One reply came from Mary Branscombe in the post "Why do we (love to) hate Microsoft?", to which Tim Anderson comments with a post with the same title. It is true that Microsoft's past aggressive position, its indisputable monopoly status, the amount it is still charging for individual licences and upgrades of Windows (not quite lack the cheap MacOS upgrades), and many other factors including the lack of a clear direction reduce the number of "Fan Boys" compared to most other companies (Google, Apple, and many others).

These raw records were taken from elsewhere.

DFT results

Formula	Symmetry	System	Functional	Remark	Result	experiment
Sr4SeSTe2	Pmm2	-	DFT (LDA)	-	electron effective mass 0.35 electron masses	-
Ag8InSbBi2	P-4m2	1/1 superlattice	DFT-r2SCAN	-	volume 21.0 Å³ per atom	-
Cu2CrSbTe4	R-3m	2/2 superlattice	DFT (LDA)	-	magnetic moment 0.38 μB per atom	-
HfTiAg2	P4mm	1/1 superlattice	DFT-PBEsol	-	volume 17.8 Å³ per atom	-
Zr4Mn3Rh	P4/mmm	-	LAK	-	reflectance at 589 nm 46.37 %; refractive index at 589 nm 2.263; extinction coefficient at 589 nm 2.496; refractive index at 193 nm 1.344; extinction coefficient at 193 nm 2.331	-
post-perovskite CaSnO3	-	-	DFT-r2SCAN	doubtful	hole mass (harmonic mean over directions) 1.368 m_e	-
EuAuAs	P6_3/mmc	-	DFT-PBEsol	-	lattice constant a 4.416 Å; lattice constant c 7.972 Å; density 10.46 g/cm³; mean distance to the nearest neighbour 2.778 Å; mean distance from Au to its 3 nearest neighbours 2.549 Å	a = 4.445, c = 8.285 Å
rock-salt PbSe	-	-	SevenNet-0 (machine-learned potential)	-	formation energy -0.58 eV per atom	formation enthalpy = -99.997 kJ/mol
Ba2La4FeCo	R3m	1/1 superlattice	HISS	-	density of states within about 0.4 eV of the Fermi level 0.856 states/eV per atom	-
FePtCo2Mn4Pd4	P1	2/2 superlattice	DFT-PBEsol	not the ground state	mean distance from Pd to its 12 nearest neighbours 2.691 Å	-
RhLiZnGa	P-1	2/2 superlattice	DFT-r2SCAN	-	volume 13.8 Å³ per atom	-
YCoFeGe2	I-4m2	-	WC	-	calculated band gap 0.00 eV	-
Mg4TiIn	Amm2	-	DFT-r2SCAN	-	density of states within about 0.4 eV of the Fermi level 0.585 states/eV per atom; spin polarisation near the Fermi level 9.84 %; largest spin moment on one atom 1.170 μB	-
Ta8MnFeP2	P422	1 + 1 superlattice	PBEsol+DMFT	-	largest lasting moment of a d shell in the paramagnet 0.573 μB; largest instantaneous moment of a d shell 2.000 μB; mass enhancement of the quasiparticles 1.194	-
MoWAl10	P312	1/1 superlattice	DFT-r2SCAN	-	formation energy -0.23 eV per atom	-
Ca2Pb4Te3Se3	Pmmm	1/1 superlattice	SevenNet-0 (machine-learned potential)	-	formation energy -0.91 eV per atom	-
BaCaZrPbO6	Cm	1/1 superlattice	SevenNet-l3i5 (machine-learned potential)	-	formation energy -2.45 eV per atom	-
SiP	-	sheet, two monolayers in the same orientation, phosphorus above silicon	DFT (LDA)	-	calculated smallest direct gap 1.817 eV	-
NaCuMnTeSe	P3m1	3 + 3 superlattice	DFT-r2SCAN	-	magnetic moment 1.00 μB per atom	-
In2AlGaSe6	R3m	1 + 1 superlattice	SevenNet-l3i5+D3(BJ) (machine-learned potential)	-	volume 25.4 Å³ per atom	-
LaFI2	-	sheet, two monolayers stacked with a 180° twist, iodine above fluorine	DFT-r2SCAN	-	electron affinity 3.67 eV	-
LaZnGa2Ge	I4mm	-	PET-OMat-S (machine-learned potential)	-	formation energy -0.46 eV per atom	-
SrNi2GaSi	P4/nmm	-	AM05	doubtful: it includes the strain energy of another functional's geometry	formation energy -0.50 eV per atom	-
In4HgSeTeS	P2/m	1/1 superlattice	DFT (LDA)	-	density of states within about 0.4 eV of the Fermi level 0.358 states/eV per atom	-
CdHgS2	P4/mmm	3 + 3 superlattice	DFT-r2SCAN	-	density 7.529 g/cm³; mean distance to the nearest neighbour 2.726 Å; lattice constant a 3.857 Å; lattice constant c 16.77 Å; mean distance from Cd to its 6 nearest neighbours 2.732 Å; mean distance from Hg to its 6 nearest neighbours 2.769 Å	-
NbWIr6	P-3m1	2/2 superlattice	DFT-r2SCAN	-	volume 14.7 Å³ per atom	-
Fe3AlGe2	P4/mmm	-	DFT-r2SCAN	-	density 8.177 g/cm³; mean distance to the nearest neighbour 2.435 Å; lattice constant a 2.849 Å; lattice constant c 8.499 Å; mean distance from Ge to its 8 nearest neighbours 2.448 Å	-
Ta3W3Au2	R-3	2/2 superlattice	PET-OMAD-S (machine-learned potential)	-	shear modulus (Hill average) 65.33 GPa; Young's modulus (Hill average) 179.2 GPa; Poisson's ratio (Hill average) 0.372; longitudinal speed of sound in a polycrystal 4.143 km/s; transverse speed of sound in a polycrystal 1.872 km/s; elastic Debye temperature 246.5 K	-
Ta2Cr3Co	R-3m	-	DFT-PBEsol	-	formation energy -0.13 eV per atom	-
KRbCu2C4	P4/mmm	2/2 superlattice	DFT-HSE06	-	calculated band gap 3.14 eV	-
D03 Fe3Ga	Fm-3m	-	RPA@PBEsol	doubtful: it includes the strain energy of another functional's geometry	formation energy -0.11 eV per atom	-
MnSeTe	-	sheet, two monolayers in the same orientation, selenium above tellurium	r²SCAN+rVV10	doubtful	work function 4.81 eV	-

But there is another factor I haven't seen mentioned. Microsoft is becoming a victim of its own game. While the company is making money on a few core assets, its marketing has always been focused on "the next big thing" more then the current value. This was originally used to push technologies that were far from perfect (next version will fix it). It is also quite clear even today in Microsoft development tool directions, which keep frantically changing giving a sense of instability... but coping with any next big thing anyone else is doing. The problem is that while in the past Microsoft could surpass IBM, Oracle, and other software giants in this game, now some of the others are more on the verge of technologies, which makes it easier to promote them, rather than commenting on the (still impressive) sale numbers of Windows 7.

So what has Delphi to do with all this? If Microsoft is to be believed and the Windows 7 platform is so wealthy compared to any other platform, it is time to get a hand on a copy of Delphi, get some of the New Windows 7 components out of the dust, and start pounding on those to make tomorrow's applications. Like Windows 7, Delphi might be an old-fashioned technology, getting very little media attention, but it is there, has a large community, there are millions of applications written in Delphi being used around the world... and the tool is still by far the best  IDE for native Windows application. Even much better than Microsoft's own offering in this space. 

If there are 150 million computers ready to run Windows 7 applications, there are good chances many Delphi apps will still be developed and used for years to come. Now maybe Microsoft could come up with a Windows 7 application showcase, to see how great the platform is doing... and add a few Delphi apps to the pack. But I'm digressing again.